List the full names of the three people whose messages appear in the email thread on metadata providers, in the order in which the names first occur.

▸ **TEXT SECTION**:
● ● ●
Re: Metadata providers for memory use and degree of parallelism

Jesus Camachorodriguez Wed, 25 Feb 2015 01:06:31 -0800

+1

The providers and corresponding interfaces proposed in CALCITE-603 LGTM; I
think they cover the needs that were arising when we were moving forward
with cost-optimization/algorithm-selection in Hive's optimization phase.


Thanks,
Jesús


On 2/24/15, 7:29 PM, "Julian Hyde" <[email protected]> wrote:

>I think your "phase" concept matches my "stage". I'll use "phase" too.
>
>Agree, we should not separate the sender and receiver of an Exchange
>into separate RelNodes. I didn't mean to give that impression. Maybe I
>should call it "isPhaseTransition" rather than "isStageLeaf".
>
>Hive/Tez does not have a concept of threads (as distinct from
>processes). But I think the "split" concept will serve both Hive and
>Drill.
>
>> So maybe the question is, do you delineate these as two different
>>concepts or combine them into one (memory usage stages and
>>parallelization change phases (e.g. exchanges)).
>
>Really good question. However, I'm going to punt. I think there is
>more complexity over the horizon when we start modeling blocking
>operators, phased pipelines where phase 1 starts releasing memory as
>phase 2 starts allocating it.
>
>"isStageLeaf" allows us to model a collection of consecutive operators
>that function as a single unit for purposes of memory allocation, and
>that's a good start. (If you want to detect a change in distribution,
>look at the Distribution metadata.)
>
>On Tue, Feb 24, 2015 at 10:59 AM, Jacques Nadeau <[email protected]>
>wrote:
>> some thoughts
>>
>> - We have generic (specific) terms we use to explain these concepts:
>>phase
>> (major fragment) & slice (minor fragment or thread).
● ● ●
▸ **EXERCISE DATA**:

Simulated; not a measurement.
{"formula": "Rb2Li14Pb3O14", "space_group": "Immm", "property": "point defect", "of": {"defect": "N on O's site", "site": ["O", "8l", 0, 0.187, 0.3728]}, "method": {"name": "HSE06 supercell at one k-point, with the atoms held where r²SCAN left them after a search in PBEsol, and corrected for its size", "program": "VASP 6.6.1, with our DFT code for the band gap and the permittivities, and pydefect 0.10.1 for the correction"}, "notes": ["In such a compound of Pb, HSE06's gap may be too wide as well as too narrow, and the levels' depths err with it.", "The remaining notes are on the crystal's structure and ground state.", "The gap in r²SCAN is typically 20 to 30% too narrow, by our tests."], "caution": "Some of these results are doubtful; see the notes after them.", "structure": {"cell": {"a": 7.27, "b": 7.958, "c": 12.837}, "sites": [["Rb", "4e", 0.2671, 0, 0], ["Li", "4g", 0, 0.3421, 0], ["Li", "8l", 0, 0.3547, 0.2688], ["Li", "16o", 0.2273, 0.344, 0.1345], ["Pb", "2c", 0.5, 0.5, 0], ["Pb", "4i", 0, 0, 0.228], ["O", "4f", 0.2048, 0.5, 0], ["O", "8l", 0, 0.187, 0.3728], ["O", "8l", 0, 0.2184, 0.1289], ["O", "8m", 0.2915, 0, 0.2497]], "relaxed_in": "r²SCAN", "starting_structure": "a calculated one from the Materials Project"}, "values": {"host_band_gap_eV": 3.42, "stable_charges": [3, 2, 0, -1], "transition_levels": [{"charges": "+3/+2", "above_valence_band_eV": 0.97, "below_conduction_band_eV": 2.46}, {"charges": "+2/0", "above_valence_band_eV": 1.21, "below_conduction_band_eV": 2.22}, {"charges": "0/-1", "above_valence_band_eV": 1.96, "below_conduction_band_eV": 1.47}]}, "ground_state": {"method": "r²SCAN", "program": "our DFT code", "energy_above_hull_meV_per_atom": 0, "magnetic_order": "none"}, "notes_on_the_results": {"notes": ["Charges from +3 to −1 were calculated, in a supercell of 132 atoms whose images lie 10.8 Å apart. There, at one mean-value k-point, away from Γ, VASP relaxed 21 defect structures with PBEsol, and then, with r²SCAN, the best at each charge that the defect held. A relaxation stops, often at its first step in the second functional, once it is predicted to gain under 4 meV more in the first or 8 meV in the second, and that gain is counted. One that runs out of steps may have up to 50 meV left. The size correction (after Kumagai and Oba) uses a static permittivity of 8.5 to 14.4 by axis. Of three sites it is on the one that is lowest at a charge of −1, by 0.32 and 0.56 eV in PBEsol. Its other charges were started only there, and on another site its levels may differ. Of the four sites that O has, only three were calculated.", "VASP then ran HSE06 on five of the defect's structures and on the perfect cell, with the atoms held. Those are the states that were stable in r²SCAN or might become so, and the hybrid hasn't tested any other charge. The valence-band top is the perfect cell's highest level, moved by r²SCAN's step from its k-point to the true top, and the gap of 3.4 eV is HSE06's by our DFT code. These values leave out spin–orbit coupling, which widens the ground state's gap by 0.02 eV.", "As the Fermi level rises through the gap, the defect's charge goes from +3 to +2, then 0, then −1. (+3/+2) lies 0.97 eV above the valence-band top and 2.46 eV below the conduction-band bottom. (+2/0) lies 1.21 eV above the valence-band top and 2.22 eV below the conduction-band bottom. It takes more than one electron at once (negative U), and there the charge +1 lies 0.13 eV higher. (0/−1) lies 1.96 eV above the valence-band top and 1.47 eV below the conduction-band bottom.", "Counting from the valence-band top, the study from r²SCAN's energies, in the same gap, has (+3/+2) at 0.77 eV; (+2/0) at 1.07 eV; (0/−1) at 1.92 eV.", "At a charge of −1, it has 3 Li at 1.92 to 2.05 Å and 2 Pb at 2.16 to 2.29 Å, where O had 3 Li at 1.89 to 2.00 Å and 2 Pb at 2.21 to 2.38 Å. At a charge of 0, with one unpaired electron and 77% of the atoms' spin on one N, it has 3 Li at 1.97 to 2.17 Å and 2 Pb at 2.22 to 2.42 Å, where O had 3 Li at 1.89 to 2.00 Å and 2 Pb at 2.21 to 2.38 Å. At a charge of +2, with one unpaired electron and 68% of the atoms' spin on one N and one O, it has 1 O at 1.27 Å and 1 Pb at 2.32 Å, where O had 3 Li at 1.89 to 2.00 Å and 2 Pb at 2.21 to 2.38 Å (of which 3 Li are now 3.36 to 4.74 Å away and 1 Pb is now 2.61 Å away), and lies 3.0 Å off the site, and one O atom has moved 1.1 Å away from the defect's site. At a charge of +3, with two unpaired electrons and 80% of the atoms' spin on one N and one O, it has 1 O at 1.24 Å, where O had 3 Li at 1.89 to 2.00 Å and 2 Pb at 2.21 to 2.38 Å (of which 3 Li are now 3.52 to 4.78 Å away and 2 Pb are now 2.44 to 2.66 Å away), and lies 3.0 Å off the site, and one O atom has moved 1.1 Å away from the defect's site.", "At a charge of +3, HSE06 leaves a force of 0.8 eV/Å, net of any in the perfect cell, on an atom, so that state might gain up to some tenths of an eV by relaxing.", "Each charge's spin was chosen at a k-point that splits degenerate levels, and in PBEsol unless another came close there, so a higher one may be the true one. At a charge of +2 and +3 it has moved so far that it is really an interstitial beside a vacancy. Only the nearest neighbours are listed, so longer bonds may be left out."], "on_the_method": {"known_error": "Only two deep acceptors' levels were checked, which were 0.06 and 0.13 eV deeper than measured."}}, "run_times": {"this_property": ["Our DFT code, r²SCAN single point (33 atoms, 32 k-points): 19 s on 4 vCPUs (AMD EPYC).", "Our DFT code, HSE06 single point with band energies (33 atoms, 32 k-points, bands at 2 k-points): 2.3 min on 16 vCPUs (AMD EPYC).", "Our DFT code, r²SCAN single point with band energies (33 atoms, 4×4×4 k-mesh, bands at 4 k-points): 7 s on 16 vCPUs (AMD EPYC).", "Our DFT code, r²SCAN DFPT Γ-point phonons, permittivity and Born charges with their ground state (33 atoms, 48 k-points, further k-points of its own for the field's response): 89 s on 16 vCPUs (AMD EPYC).", "pydefect, finite-size charge corrections, 27 runs: 2 to 3 s each on 4 vCPUs (AMD EPYC), summing to 66 s.", "Its runs, timed or not, include those on the perfect crystal, and the semilocal search for the defect's structures."]}}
● ● ●
▸ **OUTPUT FOR THIS EXERCISE**:
Jesus Camachorodriguez
Julian Hyde
Jacques Nadeau